Europe's most active volcano regularly spews smoke and lava and has been in a state of eruption since 2011.

Lava fountains from the Southeast Crater rim have reached nearly a mile into the air—three times the height of New York's One World Trade Center—while a column of smoke, ash and volcanic gases has at times extended more than seven miles high.

The volcano and its eruptions are visible from the city of Catania, where the rugby team is based, and across the Mediterranean island.

In fact, the eruption has triggered such a large plume of smoke that it is regularly visible from space.

In a post on NASA's Earth Observatory website, the agency said "even experienced Etna watchers have been wowed by the intensity of the volcano's unrest" in recent weeks.

Mount Etna volcano
A general view taken on March 04, 2021 from Giarre, north of Catania, Sicily, shows the Mount Etna volcano spewing smoke. Mount Etna, one of the world's most active volcanoes, continued belching smoke and ashes southeast from its crater, as emergency authorities monitored the situation closely in the three villages at the foot of the volcano, Linguaglossa, Fornazzo and Milo, considering the eruptions not worrying so far. GIOVANNI ISOLINO/AFP via Getty Images

Etna's Southeast Crater, one of four summit craters on the volcano and the youngest, formed in 1971, has produced a string of lava fountains for nearly a week, starting on February 16.

Marco Neri, a volcanologist with Italy's National Institute of Geophysics and Volcanology, said: "The most recent novelty is that the last six eruptive paroxysms were among the most violent in the Southeast Crater's young history."

Catania airport was forced to close temporarily last month because of the eruptions and villages have been covered in volcanic stones as well as ash.

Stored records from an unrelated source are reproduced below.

Computed values

| Formula | Space group | System | Theory | Remark | Highest phonon wavenumber at q = 0 (without LO–TO splitting) [cm-1] | measured |
|---|---|---|---|---|---|---|
| ZrYSb | P4/nmm | - | PBEsol | without LO-TO splitting | 236 | - |
| TiAgCuFr₂Te₄ | C222 | - | HISS+SOC | without LO-TO splitting | 291 | - |
| Mg₂Cd₃SeTe₄ | I4̄m2 | at 4 GPa | r2SCAN | without LO-TO splitting | 294 | - |
| Ir₂VTa | I4̄m2 | on the lattice of TaCoIr2 | PET-OMat-S (machine-learned potential) | without LO-TO splitting | 264 | - |
| Li₃Cs₂At₅ | C2/m | +3.6% biaxial strain in the (100) plane | PET-MAD-S 1.6 (machine-learned potential) | without LO-TO splitting | 273 | - |
| TaSTe | F4̄3m | - | PBEsol | without LO-TO splitting | 387 | - |
| PdBa | P6₃/mmc | - | HSE03 | without LO-TO splitting | 142 | - |
| Zn3V2O8 | P-1 | at 5 GPa | HSE06 | without LO-TO splitting | 952 | - |
| 8H-ZnS | P63mc | -3.6% biaxial strain in the (10-10) plane, other dimensions held | HISS | without LO-TO splitting | 385 | unstrained ZnS (F-43m): highest zone-centre phonon 277 cm⁻¹ (Raman scattering at room temperature) |
| PtTiGe | P6₃/mmc | - | PBEsol | without LO-TO splitting | 247 | - |
| Si₂S₃O | C2 | +1% biaxial strain in the (010) plane | HSE06 | without LO-TO splitting | 971 | - |
| Cr₃N | P6₃22 | -4.5% biaxial strain in the (0001) plane | HSE06 | without LO-TO splitting | 762 | - |
| CuKS | Pnma | - | PET-OMAD-S (machine-learned potential) | without LO-TO splitting | 421 | - |
| CuRu₂W | Cmcm | - | MACE-MPA-0 (machine-learned potential) | without LO-TO splitting | 235 | - |
| corundum-type indium oxide | R3̄c | +0.75% biaxial strain in the (11-20) plane | PBEsol | without LO-TO splitting | 582 | unstrained In2O3 (R-3c): highest zone-centre phonon 590.3 cm⁻¹ (powder, room-temperature Raman scattering) |
| CuCaGeSi₂ | I4mm | - | PBEsol | without LO-TO splitting | 315 | - |
| Cu2HgSnTe4 | I-42m | +1.5% biaxial strain in the (001) plane | PET-MAD-S 1.6 (machine-learned potential) | without LO-TO splitting | 180 | - |
| GaNi₂Pd | P4/mmm | -1.6% biaxial strain in the (110) plane | HSE06 | doubtful: it relaxed to a cell whose proportions differ from the given one's by over 8%; without LO-TO splitting | 258 | - |
| SrBa₃C₈ | C2 | - | HSE06 | without LO-TO splitting | 1936 | - |
| CH4 | I-43m | at 1.5 GPa | vdW-DF3-opt2 | without LO-TO splitting | 3099 | - |
| Hf₅Ta₂ | I4/mmm | - | PBEsol | without LO-TO splitting | 159 | - |
| In₂K₃Br₅ | I4/mmm | +1.12% shear strain between [110] and [001] | PBEsol | without LO-TO splitting | 135 | - |
| V2MoCr | F-43m | - | PBEsol | without LO-TO splitting | 312 | - |
| CsCl-type InPd | - | +1.6% uniaxial strain along [110], other dimensions held | LDA | without LO-TO splitting | 150 | - |
| TaNa₂RbSe₄ | I4̄2m | at 8 GPa | r2SCAN | without LO-TO splitting | 297 | - |
| HgCu₂GeS₂Te₂ | Fmm2 | - | r2SCAN | without LO-TO splitting | 315 | - |
| ZrMoN2 | Amm2 | - | PET-OMat-S (machine-learned potential) | without LO-TO splitting | 609 | - |
| Cs2Zn2SnTe4 | C2/m | on the lattice of Cs2Cd2SnTe4 | r2SCAN | without LO-TO splitting | 187 | - |
| CdGeO₃ (cadmium metagermanate) | R3̄ | on the lattice of ZnGeO3 | r2SCAN | without LO-TO splitting | 821 | - |
| MgS | F-43m | - | PBEsol | without LO-TO splitting | 334 | MgS (Fm-3m): highest zone-centre phonon 240 cm⁻¹ (infrared spectroscopy) |
| BaSi₂ (barium disilicide) | P4₃32 | -1% biaxial strain in the (111) plane | HSE06 | without LO-TO splitting | 382 | BaSi2 (orthorhombic, Pnma): highest zone-centre phonon 486 cm⁻¹ (film, Raman microscopy) |
| ZrTe₂ (zirconium ditelluride) | R3̄m | +1% biaxial strain in the (0001) plane, other dimensions held | HSE06+D3(BJ) | without LO-TO splitting | 230 | - |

Alfio Cristaudo, mayor of the town of Pedara, told AP: "The entire territory of Pedara and all the streets are covered in volcanic ashes and lapillus," or volcanic stones.

To limit the spread of the ash, motorbikes and scooters were banned and the driving speed limit for cars was reduced.

Massimiliano Formica, a Pedara resident, said he thought it had been "raining in a weird way. I went out and I saw soil falling down. Also big stones."

In 1983, engineers had to use dynamite to divert lava that was streaming towards homes on the island and in 1992, the Italian army was called upon to build a protective wall around a village.